Temperature: Water temperature is a significant factor, especially for fish species sensitive to temperature fluctuations. Salmon species prefer a temperature range of 54˚F-57˚F, and anything higher than 77˚F can be deadly. Temperature and DO are related, because the warmer the water, the less dissolved oxygen the water can hold.
Turbidity: This is a measurement of clarity, or how much sediment or other particulate matter the water contains. Turbidity is measured by placing a sample of the water in a vial and then putting the vial in a machine that shines a light through the water. If the light passes through easily, the water has a low turbidity, and vice versa. High turbidity levels can have a negative impact on fish vitality.
Flow rate: This is a measurement of how fast the water is moving through the channel.
Stream dimensions: The width and depth of the channel at any given location is used in conjunction with the flow rate to calculate the cubic feet of water per second moving through the stream channel. This is a standard measurement of discharge for a river or stream.
pH: This is a measurement of acidity or alkalinity of stream water. A pH of “7” is considered to be neutral; anything lower than 7 is acidic, and anything greater than 7 is basic. It is important that pH be within a certain range to support aquatic life. For most fish species a pH range of 6.5-8.5 is considered acceptable.

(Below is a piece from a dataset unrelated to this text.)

9.5, 0.0], [0.0, 0.0, 28.151]], "sites_fractional": [["W", 0.17, 0.6478, 0.0601], ["S", 0.8366, 0.3147, 0.0059], ["S", 0.8358, 0.3141, 0.1161], ["W", 0.3362, 0.9807, 0.0594], ["S", 0.0012, 0.6459, 0.0046], ["S", 0.0031, 0.6489, 0.1151], ["W", 0.1697, 0.1477, 0.0598], ["S", 0.8342, 0.8134, 0.0044], ["S", 0.8368, 0.815, 0.1151], ["W", 0.3363, 0.481, 0.0606], ["S", 0.002, 0.1479, 0.0047], ["S", 0.003, 0.1466, 0.1154], ["W", 0.5019, 0.8136, 0.0606], ["S", 0.1692, 0.4801, 0.005], ["S", 0.1693, 0.4814, 0.116], ["W", 0.5024, 0.3143, 0.0608], ["S", 0.1692, 0.9813, 0.0038], ["S", 0.1689, 0.9798, 0.114], ["W", 0.6689, 0.6471, 0.0604], ["S", 0.337, 0.3152, 0.0048], ["S", 0.3345, 0.3131, 0.116], ["W", 0.8354, 0.9805, 0.06], ["S", 0.503, 0.6473, 0.005], ["S", 0.5031, 0.6479, 0.1162], ["W", 0.669, 0.1471, 0.0606], ["S", 0.3365, 0.8138, 0.0044], ["S", 0.3354, 0.8153, 0.1155], ["W", 0.8351, 0.4806, 0.0608], ["S", 0.5042, 0.149, 0.0047], ["S", 0.5017, 0.1467, 0.1157], ["W", 0.0021, 0.8141, 0.0593], ["S", 0.6692, 0.4802, 0.0058], ["S", 0.6695, 0.4817, 0.1164], ["W", 0.0031, 0.3143, 0.0607], ["S", 0.6681, 0.9799, 0.0054], ["S", 0.6697, 0.981, 0.1159], ["Si", 0.0819, 0.9411, 0.5963], ["O", 0.9598, 0.022, 0.3658], ["O", 0.0666, 0.2108, 0.2983], ["O", 0.0367, 0.9555, 0.4438], ["O", 0.3429, 0.6823, 0.6442], ["O", 0.2152, 0.8213, 0.5088], ["O", 0.7799, 0.3393, 0.5675], ["Si", 0.6504, 0.8582, 0.4306], ["Si", 0.8398, 0.4019, 0.7143], ["O", 0.2366, 0.3342, 0.5353], ["Si", 0.0512, 0.7274, 0.5214], ["Si", 0.8048, 0.8543, 0.6567], ["Si", 0.381, 0.0032, 0.2738], ["O", 0.5148, 0.0261, 0.6301], ["O", 0.5494, 0.4292, 0.2536], ["O", 0.4887, 0.0903, 0.7861], ["O", 0.2828, 0.2305, 0.7969], ["O", 0.9051, 0.7297, 0.3897], ["O", 0.0155, 0.3336, 0.5666], ["Si", 0.9036, 0.7968, 0.4411], ["Zr", 0.4211, 0.9167, 0.4895], ["O", 0.4099, 0.2483, 0.5584], ["O", 0.8688, 0.3055, 0.4113], ["O", 0.0072, 0.1841, 0.4413], ["Zr", 0.8736, 0.0043, 0.766], ["O", 0.6849, 0.573, 0.9044], ["O", 0.7329, 0.2238, 0.8283], ["O", 0.7337, 0.3533, 0.9065], ["Zr", 0.5975, 0.3111, 0.5335], ["O", 0.4908, 0.2843, 0.4091], ["O", 0.2253, 0.8953, 0.2521], ["O", 0.5238, 0.0895, 0.8874], ["Si", 0.5417, 0.4361, 0.4324], ["O", 0.6901, 0.9024, 0.641], ["O", 0.8689, 0.5444, 0.743], ["O", 0.0031, 0.5731, 0.542], ["O", 0.022, 0.9519, 0.2847], ["O", 0.4025, 0.966, 0.4249], ["Si", 0.8482, 0.2425, 0.5545], ["Si", 0.8151, 0.3224, 0.359], ["O", 0.0473, 0.5364, 0.8022], ["O", 0.2567, 0.2575, 0.6252], ["O", 0.7398, 0.688, 0.6443], ["Si", 0.6171, 0.5738, 0.2768], ["O", 0.5972, 0.8165, 0.3756], ["O", 0.755, 0.6375, 0.31], ["Zr", 0.2173, 0.3842, 0.4265], ["Si", 0.6079, 0.5546, 0.6182], ["Si", 0.6974, 0.2027, 0.8839], ["O", 0.5029, 0.6028, 0.5956], ["O", 0.7518, 0.0925, 0.5807], ["O", 0.8008, 0.99, 0.2934], ["O", 0.2011, 0.9873, 0.8511], ["Si", 0.615, 0.9682, 0.6074], ["O", 0.8332, 0.2125, 0.4985], ["O", 0.2703, 0.5808, 0.5587], ["O", 0.2172, 0.2048, 0.4049], ["Zr", 0.9007, 0.5489, 0.604], ["O", 0.6403, 0.5495, 0.3926], ["O", 0.1977, 0.4183, 0.7753], ["O", 0.4701, 0.9239, 0.2863], ["O", 0.8255, 0.8745, 0.713], ["O", 0.2059, 0.6271, 0.7244], ["O", 0.531, 0.3369, 0.8549], ["O", 0.9379, 0.7144, 0.4815], ["O", 0.0821, 0.6499, 0.6436], ["O", 0.1734, 0.0807, 0.2099], ["O", 0.7116, 0.0392, 0.7684], ["Si", 0.6861, 0.449, 0.8738], ["O", 0.661, 0.1872, 0.3512], ["O", 0.3112, 0.3266, 0.7125], ["O", 0.8191, 0.4187, 0.6592], ["O", 0.5008, 0.8368, 0.5726], ["O", 0.9769, 0.8001, 0.2111], ["O", 0.1618, 0.4747, 0.2707], ["O", 0.962, 0.8062, 0.8934], ["O", 0.9756, 0.3816, 0.7248], ["O", 0.759, 0.8037, 0.4475], ["Si", 0.9633, 0.0454, 0.3086], ["O", 0.9619, 0.9348, 0.6321], ["O", 0.1683, 0.4213, 0.363], ["Si", 0.1601, 0.4296, 0.5351], ["Si", 0.0351, 0.8802, 0.842], ["Zr", 0.4698, 0.1192, 0.3789], ["O", 0.5619, 0.6835, 0.2743], ["Si", 0.9338, 0.5913, 0.7963], ["Si", 0.2257, 0.7041, 0.6737], ["Si", 0.0587, 0.0849, 0.4117], ["O", 0.3971, 0.1555, 0.6752], ["O", 0.1251, 0.069, 0.559], ["Si", 0.6556, 0.1484, 0.7779], ["Si", 0.4026, 0.6719, 0.593], ["O", 0.5213, 0.4268, 0.6547], ["Zr", 0.3851, 0.1506, 0.8286], ["O", 0.0518, 0.1602, 0.7462], ["O", 0.9415, 0.9456, 0.8217], ["O", 0.6236, 0.4363, 0.4802], ["O", 0.4174, 0.4705, 0.4416], ["O", 0.0159, 0.7593, 0.804], ["Si", 0.1098, 0.4911, 0.757], ["Si", 0.3719, 0.289, 0.6668], ["O", 0.7041, 0.2648, 0.7362], ["Si", 0.8568, 0.1825, 0.4452], ["Si", 0.3652, 0.0071, 0.6518], ["Si", 0.0839, 0.3624, 0.3132], ["Si", 0.1024, 0.9328, 0.2396], ["O", 0.9252, 0.3358, 0.3188], ["Si", 0.2107, 0.2831, 0.7585], ["O", 0.2329, 0.967, 0.6158], ["O", 0.69, 0.5072, 0.581], ["Si", 0.7817, 0.5946, 0.363], ["O", 0.1419, 0.4512, 0.4796], ["O", 0.5351, 0.1116, 0.5131], ["O", 0.4603, 0.1302, 0.235], ["O", 0.5248, 0.8166, 0.4681], ["O", 0.7757, 0.1313, 0.9113], ["Si", 0.2567, 0.2271, 0.5688], ["Zr", 0.6029, 0.8625, 0.3082], ["O", 0.8141, 0.4686, 0.359], ["O", 0.3033, 0.8723, 0.6867], ["O", 0.737, 0.0307, 0.4286], ["O", 0.8044, 0.5204, 0.8329], ["O", 0.0046, 0.787, 0.5699], ["O", 0.3528, 0.0644, 0.3223], ["H", 0.247, 0.4812, 0.2589], ["H", 0.0039, 0.7474, 0.1905], ["H", 0.2751, 0.1283, 0.2085], ["H", 0.5028, 0.2279, 0.2453], ["H", 0.4901, 0.0582, 0.9193], ["H", 0.026, 0.8056, 0.9166], ["H", 0.7741, 0.6613, 0.9036], ["H", 0.8707, 0.1902, 0.9221]]}, "structure_after_r2scan": {"lattice_angstrom": [[10.97, 0.0, 0.0], [-5.485, 9.5, 0.0], [0.0, 0.0, 28.151]], "sites_fractional": [["W", 0.1522, 0.5795, 0.0645], ["S", 0.8202, 0.247, 0.0098], ["S", 0.8188, 0.246, 0.1205], ["W", 0.3194, 0.9125, 0.0638], ["S", 0.9849, 0.5789, 0.0087], ["S", 0.9858, 0.5803,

The Park Service had the unique opportunity to collect stream data from the very beginning of the restored creek's existence. Recording data regularly is analogous to administering regular “checkups” on stream health, and taking its vital signs. The main goal is to maintain a creek that is optimal for fish passage. The Mission uses the water standards set by the Washington Department of Ecology as a guideline for ideal fish habitat. Consistent recording of data allows the Park Service to determine whether it needs to make changes to the creek dynamics to produce a healthier stream for fish.